This only happens when using more than 1 node (multiple processes on the same node work fine), so it might be another filesystem issue (#598)?

I tried disabling the persistent cache, to no avail.

dionhaefner commented 5 years ago

I did some digging. The process runs fine for several hundred kernels, then the JIT call to GCC fails for no reason. The kernel where compilation fails is unremarkable and varies between runs.

I noticed the following warning when starting the run:

--------------------------------------------------------------------------
A process has executed an operation involving a call to the
"fork()" system call to create a child process.  Open MPI is currently
operating in a condition that could result in memory corruption or
other system errors; your job may hang, crash, or produce silent
data corruption.  The use of fork() (or system() or other calls that
create child processes) is strongly discouraged.

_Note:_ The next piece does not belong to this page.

shifted off Γ, lacks the crystal's symmetry. For 107 bulk crystals with that warning, the HSE06 gaps were within 0.1 eV of VASP's. Its effect on the slabs is untested.", "warnings": ["Nothing tests how far the two crystals would react in time, or whether this interface could be grown. Other faces, endings or oxygen contents can give very different values."], "substrate": {"formula": "GaAs", "space_group": "F-43m", "lattice_lengths_A": [5.65, 5.65, 5.65], "face": "(110)", "cells_in_the_ending": 1, "outer_planes_before_relaxing": "GaAs, GaAs at 2.0 Å", "on_the_relaxed_bare_face": "each element's outermost atom lies at a depth of 0.0 Å for As and 0.7 Å for Ga", "hse06_gap_eV": 1.31, "r2scan_rvv10_gap_without_spin_orbit_coupling_eV": 1.02, "spin_orbit_coupling_included": true, "bare_ionisation_energy_eV": 5.17, "bare_electron_affinity_eV": 3.86}, "film": {"formula": "MoSi2", "space_group": "I4/mmm", "lattice_lengths_A": [3.198, 3.198, 7.817], "face": "(110)", "cells_in_the_ending": 1, "outer_planes_before_relaxing": "MoSi₂, MoSi₂ at 2.3 Å", "on_the_relaxed_bare_face": "each element's outermost atom lies at a depth of 0.0 Å for Si and 0.1 Å for Mo", "note": "The lattice lengths are the unstrained crystal's, and the bare levels the strained film's.", "bare_work_function_eV": 4.18}, "fit": "5 cells of MoSi₂(110) on 4 of GaAs(110), with [3-31] along [1-10], in 90.3 Å² and 186 atoms; the film is strained by +2.1% and +0.1% in the plane and −0.2% along its normal", "values": {"electron_barrier_eV": 0.88, "hole_barrier_eV": 0.42, "work_of_separation_J_per_m2": 1.48, "shortest_distance_across_A": 2.39, "interface_dipole_eV": -0.56}, "standard_errors": {}, "definitions": {"electron_barrier_eV": "The substrate's conduction edge less the Fermi level.", "hole_barrier_eV": "The Fermi level less the substrate's valence edge.", "work_of_separation_J_per_m2": "The energy to part the interface into two relaxed slabs, with the film still strained.", "shortest_distance_across_A": "The shortest distance between an atom of the substrate and one of the film.", "interface_dipole_eV": "How far joining raises the film's levels against the substrate's, from where a common vacuum level puts them."}, "search": ["the learned potential PET-MAD, with D3's dispersion, relaxed 32 placings, and has a work of separation of 1.57 J/m² for this one", "GaAs ends, before relaxing and in one cell of its face, in GaAs, GaAs at 2.0 Å", "MoSi₂ ends, before relaxing and in one cell of its face, in MoSi₂, MoSi₂ at 2.3 Å"], "other_endings": [], "bonding": "shortest distance across 2.39 Å (Si–As, the film's atom first); contacts within 1.17 times their covalent radii and 0.7 Å of both atoms' shortest: Si–As 2.2 per nm² at 2.39–2.59 Å, Si–Ga 3.3 per nm² at 2.55–2.72 Å, Mo–As 4.4 per nm² at 2.64–2.83 Å, Mo–Ga 4.4 per nm² at 2.64–2.88 Å", "structure": {"cell_A": [[-7.99, 0.0, 0.0], [-3.995, -11.299, 0.0], [0.0, 0.0, 50.4]], "symbols": "Ga As Ga As Ga As Ga As Ga As Ga As Ga As Ga As Ga As Ga As Ga As Ga As Ga As Ga As Ga As Ga As Ga As Ga As Ga As Ga As Ga As Ga As Ga As Ga As Ga As Ga As Ga As Ga As Ga As Ga As Ga As Ga As Ga As Ga As Ga As Ga As Ga As Ga As Ga As Ga As Ga As Ga As Ga As Ga As Ga As Ga As Ga As Ga As Mo Si Si Mo Si Si Mo Si Si Mo Si Si Mo Si Si Mo Si Si Mo Si Si Mo Si Si Mo Si Si Mo Si Si Mo Si Si Mo Si Si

The process that invoked fork was:

  Local host:          [[14689,0],0] (PID 32590)

If you are *absolutely sure* that your application will successfully
and correctly survive a call to fork(), you may disable this warning
by setting the mpi_warn_on_fork MCA parameter to 0.
--------------------------------------------------------------------------

It seems like fork and thus subprocess::Popen is not supported from applications running through MPI. Could this be causing the problem?

dionhaefner commented 5 years ago

Works through MVAPICH2 instead of OpenMPI, so we can work with that. On the horizon, OpenMPI support would be nice though.